During the course of my research work on both volumes of Economics of Agricultural Industry in Pakistan, I was wonder struck to see the vast potential which the Pakistani Agriculture has in terms of offer employment opportunities and being a source of precious foreign exchange. It is with a view to attracting the attention of the policy makers who are comfortably perched in the Agricultural establishment with no urgency to tap the potential of this sector; I decided to write a detailed account of all sectors of agriculture highlighting their brief history, strengths and weaknesses besides offering solutions. I have also compared and contrasted the state of Pakistani agriculture with that of neighbouring countries where necessary only to bring home the need to give undivided policy attention to this most-neglected sector of our economy.
Following the skyrocketing food prices, a trend likely to stay in the international market coupled with the prospect of global food shortages, the countries expected to be hit hard by food crisis have devised strategies to deal with the looming threat in a proactive manner. One of the major policy prescriptions explored by these countries is to 'own' fertile lands in the third world countries like Pakistan under the garb of 'joint agricultural ventures' and 'corporate farming'. Shorn of verbiage, this policy of 'land-grab' is pregnant with lethal implications for our state and society if collusion between the ruling elite and so-called foreign investors is allowed to take its course. It spells disaster for the less privileged sections of society whose association with the agriculture sector runs through many generations.

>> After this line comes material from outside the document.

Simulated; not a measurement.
{"formula": "Y5InTe4", "space_group": "I4/m", "property": "plasma frequency and Fermi velocity", "method": {"name": "r²SCAN+rVV10", "program": "The DFT code and BoltzTraP2 26.3.1", "known_error": "In our tests on 28 metals, its plasma frequencies missed the measured ones by 13% in the median and were mostly too high, most of all in the magnets Fe and FeSn, at 1.7 and 2.6 times the measured."}, "notes": ["BoltzTraP2 interpolated the bands from 112 irreducible k-points. The sums over the Fermi surface are at 300 K, without spin–orbit coupling. The plasma frequency is Drude's, unscreened. All electrons are taken to have one mean free path λ, which isn't calculated. Correlations that make electrons heavier are left out."], "values": {"plasma_frequency_eV": 3.49, "rms_fermi_velocity_1e5_m_per_s": 6.18, "resistivity_times_mean_free_path_1e-16_ohm_m2": 25.6, "lowest_plasma_frequency_eV": 3.29, "highest_plasma_frequency_eV": 3.85, "resistivity_times_mean_free_path_along_best_axis_1e-16_ohm_m2": 21.3, "resistivity_times_mean_free_path_along_worst_axis_1e-16_ohm_m2": 28.6}, "structure": {"cell": {"a": 9.756, "c": 6.146}, "sites": [["Y", "2a", 0, 0, 0], ["Y", "8h", 0.2099, 0.4021, 0], ["In", "2b", 0, 0, 0.5], ["Te", "8h", 0.0959, 0.6973, 0]], "relaxed_in": "r²SCAN+rVV10", "starting_structure": "a calculated one from the Alexandria database"}, "ground_state": {"method": "r²SCAN+rVV10", "program": "dft", "energy_above_hull_meV_per_atom": 0, "magnetic_order": "none"}, "notes_on_the_results": {"notes": ["The plasma frequency is 3.29 eV in the ab plane and 3.85 along c, with a root mean square of 3.49. On their own k-mesh, these sums have 0.36 states per eV and atom at the Fermi level.", "The resistivity times λ is 28.6 × 10⁻¹⁶ Ω m² in the ab plane and 21.3 along c, with a harmonic mean of 25.6."]}, "run_times": {"this_property": ["r²SCAN+rVV10 single point with band energies, 3 runs (10 atoms, 160 k-points): from 9 s (bands at 42 k-points) to 18 s (bands at 320 k-points) on 16 vCPUs (AMD EPYC), summing to 40 s.", "BoltzTraP2, band interpolation and Boltzmann transport, 2 runs (10 atoms, 7 bands): 5 s (42 irreducible k-points) and 6 s (112 irreducible k-points) on 4 vCPUs (AMD EPYC).", "Together these used 11 vCPU-minutes."]}}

Pakistan does not afford to remain dependent on foreign largesse and aid for running its economy. The easy solution available with the successive political and military administrations is to enter into clichéd ‘Structural Adjustment and Stabilization Programme’ with the International Monetary Fund aimed at creating breathing space. It is a different matter that the cost of entering into such programmes has been huge to the detriment of common man. There have been little realization and willingness in the Pakistani officialdom to undertake broad-based economic reforms with a view to fixing the fundamentals of economy. The shoddy economic management under General (r) Pervez Musharraf sums up and represents the dilemmas and lack of vision of our successive economic managers who have always chosen to worship at the altar of IMF and World Bank.
I am of the considered opinion that solution to Pakistan's economic problems
lies not outside but inside. Unless we adopt economic self-sufficiency as the
defining theme and central plank of our economic policy-making, we cannot move
forward on the ladder of progress and prosperity. This highlights the importance
of agriculture as a panacea of our economic worries. The economic edifice built
up on the foundation-stone of strong agriculture has the potential to steer us
out of our unchartered waters. This indeed is the purpose of this book.
I take this opportunity to thank Dr Ehsan Ullah for writing a foreword of second volume of this book. I am also grateful to Mr Amanat Ali Chaudhry and M Farooq Rana for helping me during the review and printing of this book.